At the more pessimistic end of the spectrum is Simon Henderson of European Capital.
“There’s been a considerable increase in the number of players, not just in equity but at every level of the capital structure and leverage levels are very high. It’s unsustainable.”
He predicts economic developments that will spark a reduction in leverage levels, whether that be rising interest rates or lower growth in demand for goods and services in China. Or it could be the high-profile failure of certain deals, which he argues are so finely tuned today that there is little margin for error. “Some companies only need to lose one important customer or see a competitor launch a price war and they’re at risk of default,” says Henderson.
The problem, he believes, is that this increasingly uncertain environment is evolving just at the end of a massive fundraising period: “There are all these funds that have raised huge amounts and the best thing they could do in today’s environment may be to sit on their hands, but that’s very difficult for them to do.”
As a result of the uncertainty, Henderson argues that it may be a better to be investing in mezzanine at the moment than equity: “We’re fortunate to have both an equity and mezzanine arm and I think that currently the risk-reward profile for mezzanine is better because if there are problems it will be equity that is hit first. On the other hand, a lot of mezzanine providers have been taking on more equity risk than they think.”
Another buyout executive, who asked not to be named, says: “Everyone knows we’re at a cyclical high in liquidity and leverage and I think the rise in prices and increased competition means 2007 will be a more difficult year.

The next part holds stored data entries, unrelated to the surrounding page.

Computed values

Compound  Symmetry  Case  Functional  Remark  Result
amorphous ternary oxide containing gallium and zinc in a mole ratio of 1 to 1  -  Zn atom (with a share of the trapped electrons; neighbours O at 2.00, 2.09 and 2.10 Å; nearest metal Zn at 2.50 Å; 4.71 Å from the defect) at interstitial H (charge -1; as a hydroxyl; nearest metals Ga at 2.3 Å, Zn at 2.5 Å, Zn at 2.8 Å, Zn at 2.9 Å and Zn at 3.0 Å)  LAK ΔSCF on r2SCAN geometries  not checked against measurements; a learned potential made the glass; metals trap two of the electrons, and in HSE06 such forms are almost never as stable as charge +1; includes a lasting rearrangement of the glass; without the cell's charged background, about 0.2 eV higher per unit of positive charge  ΔE$_{B}$(Zn 2p) with respect to the pristine-film Zn average 0.05 eV
InGaZnO$_{4}$  P2/m, monoclinic  Al-F pair (Al$_{\mathrm{Ga}}$–F$_{\mathrm{i}}$), Ga and Zn ordered in rows, charge 0, spin 1/2, about C1 symmetry, nucleus: In with 6 O at 2.14 to 2.25 Å, 4.94 Å from the atom with the most spin  PBEsol on HSE06 geometries  the sign means little, as η is near 1  indium-115 quadrupole coupling constant eQV_zz/h -161 MHz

HSE06 predicts that Cd$_2$FeMn$_7$Ta$_2$ (space group Pm) (remark: doubtful: it includes the strain energy of another functional's geometry) has an E$_{mix}$ (ref. TaFe$_4$Cd and TaMn$_4$Cd, both F$\bar{4}$3m) of 0.908 meV atom⁻¹.
r2SCAN predicts that TaMn2Fe2Cd (space group C2) (remark: doubtful: it includes the strain energy of another functional's geometry) has an E$_{mix}$ (ref. TaFe$_4$Cd and TaMn$_4$Cd, both F$\bar{4}$3m) of -5.472 meV atom⁻¹.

According to r2SCAN+rVV10, In2SnTe3 [P3m1, #156] has a mean atomic volume of 35.2 Å³ per atom. At the DFT (r2SCAN) level, Zn2Pt2SnO8 [Pm, #6] shows a mean atomic volume of 11.3 Å³ per atom. According to r2SCAN+rVV10, MoTeO2F6 [Cm] has a mean atomic volume of 15.1 Å³ per atom. At the r2SCAN+rVV10 level, HgGa2Ge2Si4Se2 [P-3m1] shows a mean atomic volume of 23.5 Å³ per atom. According to r2SCAN+U, K4Cu3O2(BO3) [P21/m, #11] has a mean atomic volume of 18.1 Å³ per atom. According to DFT (r2SCAN), InNb2O6 [P42/mnm, #136] has a mean atomic volume of 12.1 Å³ per atom. At the DFT (r2SCAN) level, VB [I41/amd, #141] shows a mean atomic volume of 9.0 Å³ per atom. Experimentally, VB (Cmcm) has a volume of 9.16 Å³/atom (295 K, diffraction). According to DFT (r2SCAN), Ta2Mo3 [I4/mmm] has a mean atomic volume of 16.4 Å³ per atom. According to DFT (PBEsol), Hf4Ta5C6 [Cm, #8] has a mean atomic volume of 13.3 Å³ per atom. According to DFT (r2SCAN), Rb6Si8O19 [C2, #5] has a mean atomic volume of 20.5 Å³ per atom. At the DFT (r2SCAN) level, Zn3Al [Pm-3m, #221] shows a mean atomic volume of 14.8 Å³ per atom. At the r2SCAN+rVV10 level, ZnGe4P2 [I41/amd] shows a mean atomic volume of 21.0 Å³ per atom.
orthorhombic PtIrSi2 [No. 31] was studied in vdW-DF-cx (remark: doubtful: it includes the strain energy of another functional's geometry), where its formation enthalpy equals -0.74 eV per atom.
monoclinic Cu4CdMgSi2Se8 [No. 6] was studied in PBE (remark: doubtful: it includes the strain energy of another functional's geometry), where its formation enthalpy equals -0.45 eV per atom.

The question is whether any downturn is gentle or sudden.”
He adds that a key question in 2007 will be how big deals can go, given the increased firepower in many of the larger buyout houses’ funds.
According to John Gripton, a director at private equity asset managers Capital Dynamics, the fact that the market is at or near peak levels of debt availability does not presage problems for 2007. “Debt is still plentiful and we don’t see interest rates going up dramatically,” he says, adding that many deals have weak covenants, which means that even if there were a default the debt could be restructured.
He adds: “We feel fairly optimistic about the market and although there may be some concerns about the trend to acquiring increasingly large companies, these are smart managers who know how to source and action targets that large.”
Gripton says he anticipates a similar level of activity in 2007 to last year and that some managers will come back to the market early because they will have spent their funds in a shorter period than expected.
Another who is more in the optimists’ camp is Ian Armitage of HgCapital, who believes the market will continue to see significant growth because there is so much money now invested in private equity and the fact that the global economy is still in reasonable shape.
“These factors mean that people want to do deals,” he says. He adds that one of the factors driving the debt market and generating liquidity has been the participation of hedge funds: “One of the interesting questions in 2007 will be what the response of hedge funds will be if some of these companies run into problems.”
Jonathan Russell of 3i says: “It’s true that there’s a lot of money in private equity at the moment, but that’s true for all parts of the global economy, as there’s a great deal of capital seeking a good home.”
He adds that this environment will only be a problem for those firms that are not differentiated in the market. “If you just invest in something without having a strategy, but just because everyone else seems to be doing it, you’ll run into problems. Overall, it’s hard to see 2007 being as good as 2006 and I think it will be tougher, but as long as the global economy continues to perform well it should be pretty good.”